As of January 1, 2015, new legislation came into effect that requires food waste to be separated from regular waste. The cut-off date for implementation was July 1, which means fines for non-compliance can now be imposed. This legislation applies to all organic waste and is not exclusive to strata corporations. Currently, the legislation only applies to Metro Vancouver and is likely to be rolled out across the province in the future.
But how does the new legislation specifically affect strata corporations? It all depends on the strategy you take. Investing time now to plan an organics program and educate owners (if you haven’t already) is a proactive way to adhere to the new legislation while avoiding the fines for stratas that do not separate their organic waste.
Developing an organic waste program may also have the added benefit of reminding residents of the other waste diversion programs run by your strata, such as recycling and bottle collection programs.
Many strata corporations are asking about how the new legislation will be enforced. Below is a summary of the different enforcement periods and associated fines to be imposed by your waste service provider:
- January 2015 to June 2015 (six months): Education period during which no fines will be assessed. This is an opportunity for strata corporations to begin implementing new organic waste programs.
- July 2015 to December 2015 (six months): Any garbage loads with more than 25% organics may be fined with a 50% surcharge (approximately $500 or more).
- 2016: Any garbage loads with more than 10% organics may be fined with a 50% surcharge.
- 2017: Any garbage loads with more than 5% organics may be fined with a 50% surcharge.
While enforcement measures are likely to begin with major organic waste producers, such as restaurants, grocery stores, and hotels, strata corporations should take note of the above enforcement calendar. Many owners worry about the difficulty of encouraging all residents to properly separate food waste. Education is the key to success. Here are three quick tips on how to begin informing residents of the new organic requirements:
- Select a council member to lead the organic implementation. This leader will oversee the launch of the program in your building, while monitoring the response and feedback from residents.
- Host an information session at your building to educate residents on how to properly dispose of organic waste. This will also create an open forum to respond to concerns and misconceptions.

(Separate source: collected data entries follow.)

Simulation summary

DD-RSH-CAM run on alpha-Ga2O3 (space group No. 167), Ti(Ga) center (remark: this method missed its lab check on levels) finished: emission width at 300 K (hole capture at charge 0) = 0.77 eV
r²SCAN run on H_i defect in amorphous In-Ga-Zn oxide, cation ratio In:Ga:Zn = 10:1:1, q = -1, H–In = 1.85 and 2.28 Å, nearest O at 2.57 Å from H (remark: a learned potential made the glass; this method's wavenumbers just missed their lab check) finished: highest harmonic wavenumber of H = 1333 cm-1, Bader charge of H = -0.45 e
DFT-LDA run on Al/Ta co-substituted Pca2₁ Hf0.5Zr0.5O2 (Al on 6.25% of cation sites, Ta on 6.25% of cation sites), film orientation (001), -2% biaxial strain, Hf14Zr14Al2Ta2O64 simulation cell, one quasi-random structure (remark: not checked against measurements) finished: lattice constant a = 5.089 Å, lattice constant b = 4.859 Å, lattice constant c = 5.061 Å
rev-vdW-DF2 run on β-Si3N4(0001) with NH2 and NH coverages of 6.0 and 6.0 nm⁻², band of the antisymmetric Si-N stretch of N bonded to Hf and two Si (one mode per cell) at the reacting site after the step N-H* + Hf(OMe)4 → N-Hf(OMe)3* + MeOH, 1.5 nm² per periodic cell (remark: not checked against measurements; the product may have lower forms) finished: infrared intensity (per cell, field normal to the surface) = 46 km/mol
cubic Ho3In (#221) by r²SCAN (remark: 4f levels left out) => calculated band gap 0.00 eV
cubic Li3WAl4 (#229) by r²SCAN => resistivity at 300 K of a square wire 8 nm wide in r2SCAN 41.8 μΩ cm
orthorhombic Zr3As2 (#62) by r²SCAN => density 6.96 g/cm³, energy above competing phases -20 meV/atom, cohesive energy 5.76 eV/atom, states at Fermi level 0.52 per eV per atom
tetragonal Cs3MgI5 (#140) by r²SCAN+rVV10 => energy of formation -1.62 eV per atom
hexagonal hafnium monoxide (#189) by r²SCAN => calculated band gap 0.00 eV
tetragonal AcOsSi3 (#107) by r²SCAN => energy of formation -0.58 eV per atom
hexagonal Zr5Ge3 (#193) by r²SCAN => net moment 0.00 μB per atom
orthorhombic AgSbI4 (#63) by HSE06 => calculated least direct gap 1.81 eV
orthorhombic IrSbSe (#31) by HSE06 => calculated band gap 0.86 eV
rhombohedral KNa(IO3)2 (#146) by HSE06 => calculated least direct gap 4.22 eV
orthorhombic K2PdH2 (#43) by r²SCAN with spin-orbit coupling => band gap with spin-orbit coupling in r2SCAN 1.78 eV
orthorhombic Rb2PdAs2 (#63) by r²SCAN => electronic permittivity 6.90
trigonal Y2Se (#164) by r²SCAN => net moment 0.00 μB per atom
rhombohedral Ag2IrNbS4 (#160) by r²SCAN => calculated least direct gap 1.04 eV
rhombohedral Li3Ir2 (#166) by r²SCAN => volume 14.0 Å³ per atom
tetragonal Sc2TiIr5B2 (#127) by r²SCAN => volume 13.6 Å³ per atom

{"formula": "orthorhombic IO₂Rb", "sg": "Cmcm", "xc": "hybrid DFT (HSE06)", "computed band gap [eV]": 1.7}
Simulation summary

cubic ZrO2 in Fm-3m, at 7.5 GPa by SevenNet-0 (machine-learned potential) -> V/N 11.0 Å³ per atom [experiment: ZrO2 (Fm-3m) at ambient pressure: volume 10.99 Å³/atom (diffraction)]
ordered Si0.5Ge0.5 in Pm, no. 6 by Tersoff (force field) -> V/N 21.3 Å³ per atom
GeSiN2O in Cc, no. 9, at 6 GPa by PET-OMat-S (machine-learned potential) -> V/N 12.3 Å³ per atom
hexagonal trisodium bismuthide in P6_3/mmc, no. 194 by DFT (PBEsol) -> V/N 30.5 Å³ per atom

Computed values

AlN (aluminum nitride), vacancy-assisted diffusion of substitutional Be on Al sites, path: the lowest for long-range travel within one plane, charge -4 by r2SCAN (remark: the pair may not be bound; a rival form or path lies close; not checked against measurements) => migration barrier at a hydrostatic volumetric strain of -1.5% 2.126 eV, migration barrier at a hydrostatic volumetric strain of +1.5% 2.126 eV, diffusion barrier at -2% equibiaxial strain in the (001) plane 2.125 eV, diffusion barrier at +2% equibiaxial strain in the (001) plane 2.075 eV, minimum hopping barrier among orientations at ε = -1% under uniaxial stress σ ∥ [100] 2.094 eV, minimum hopping barrier among orientations at ε = +1% under uniaxial stress σ ∥ [100] 2.063 eV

Computed values

Formula, Symmetry, Functional, Remark, Theoretical bandgap energy [eV]
YZrPt6, "P4/mmm, #123", r²SCAN, -, 0.00
BaMg4Sn2, "P42/mnm, #136", r²SCAN, -, 0.00
CuAuS, "Cmme, #67", HSEsol, -, 2.48
holmium tin oxide pyrochlore, -, r2SCANh, 4f levels left out, 4.51
BaMgTe2O7, "Ama2, #40", HSE06, -, 3.93
Sc2GeSe4, "C2/m, #12", HSE06, -, 1.02
La4Ga6O15, "Ima2, #46", DD-r2SCANH with spin-orbit coupling, -, 5.90
B8O, "Cm, #8", HSE06, -, 3.15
compound & space group & theory & magnetic moment [μ_B/atom] \\
\hline
Au1 Ge1 Sc1 & P6$_3$mc & LDA & 0.00 \\
rock salt CaSe & Fm-3m & r2SCAN+rVV10 & 0.00 \\
Ac2 C2 Te1 & C2/c & r2SCAN & 0.00 \\
Ba1 N2 Ti1 & P4/nmm & r2SCAN & 0.00 \\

- Post notices and signage in common areas and garbage rooms to remind owners of the need to separate organic waste.
Strata councils and residents are likely to have questions about strategies for meeting the new legislation guidelines while also limiting bad odours and infestations. Here is some helpful advice:
Use a “Kitchen Catcher”
The success of your organic program is greatly influenced by how residents separate food waste in their units. Experience shows that the use of a kitchen catcher (small plastic bin with a snap-latch lid) by residents is critical for the proper capturing of organic material. A good kitchen catcher will be sturdy and have a seal-tight lock, to prevent spillage should it be dropped in a common area. Kitchen catchers should also be perforated to allow airflow. Contrary to common belief, the airflow prevents foul odours by allowing organic waste to dry rather than decompose in moisture. It may also be helpful to purchase a kitchen catcher that comes with a label explaining what items should be disposed of as organic waste. Properly diverting food waste in your unit helps your strata’s centralized organic toter remain clean and smell-free.
Keep Your Waste Dry
The dryer the food waste disposed of by residents, the less potential for bad odours and infestation. Residents should pour all food liquids down the drain rather than into the kitchen catcher. Also be sure to frequently empty your kitchen catcher into your building’s centralized toter.
Newspaper is also a great tool for residents. Wrapping your food scraps in newspaper before dumping into your kitchen catcher will help soak up any moisture to further limit odours. Newspaper is not only readily available, it is often free. Use it to line to your kitchen catcher. Since newspaper is compostable, it can be dumped into your strata’s centralized organic toter.
Be Sure to Remove Glass, Plastic and Metal
It is important not to mix glass, plastic, and metal with your organic waste. While it may seem easy to throw out containers lined with food scraps, including non-organic materials in your organic waste can easily lead to fines for the strata as these materials can be detected by your service provider during regular pick-ups.
For further tips on creating an organic waste program at your strata, contact your waste service provider. They are likely to have additional information resources and staff who may assist with communicating the new requirements to residents of your building.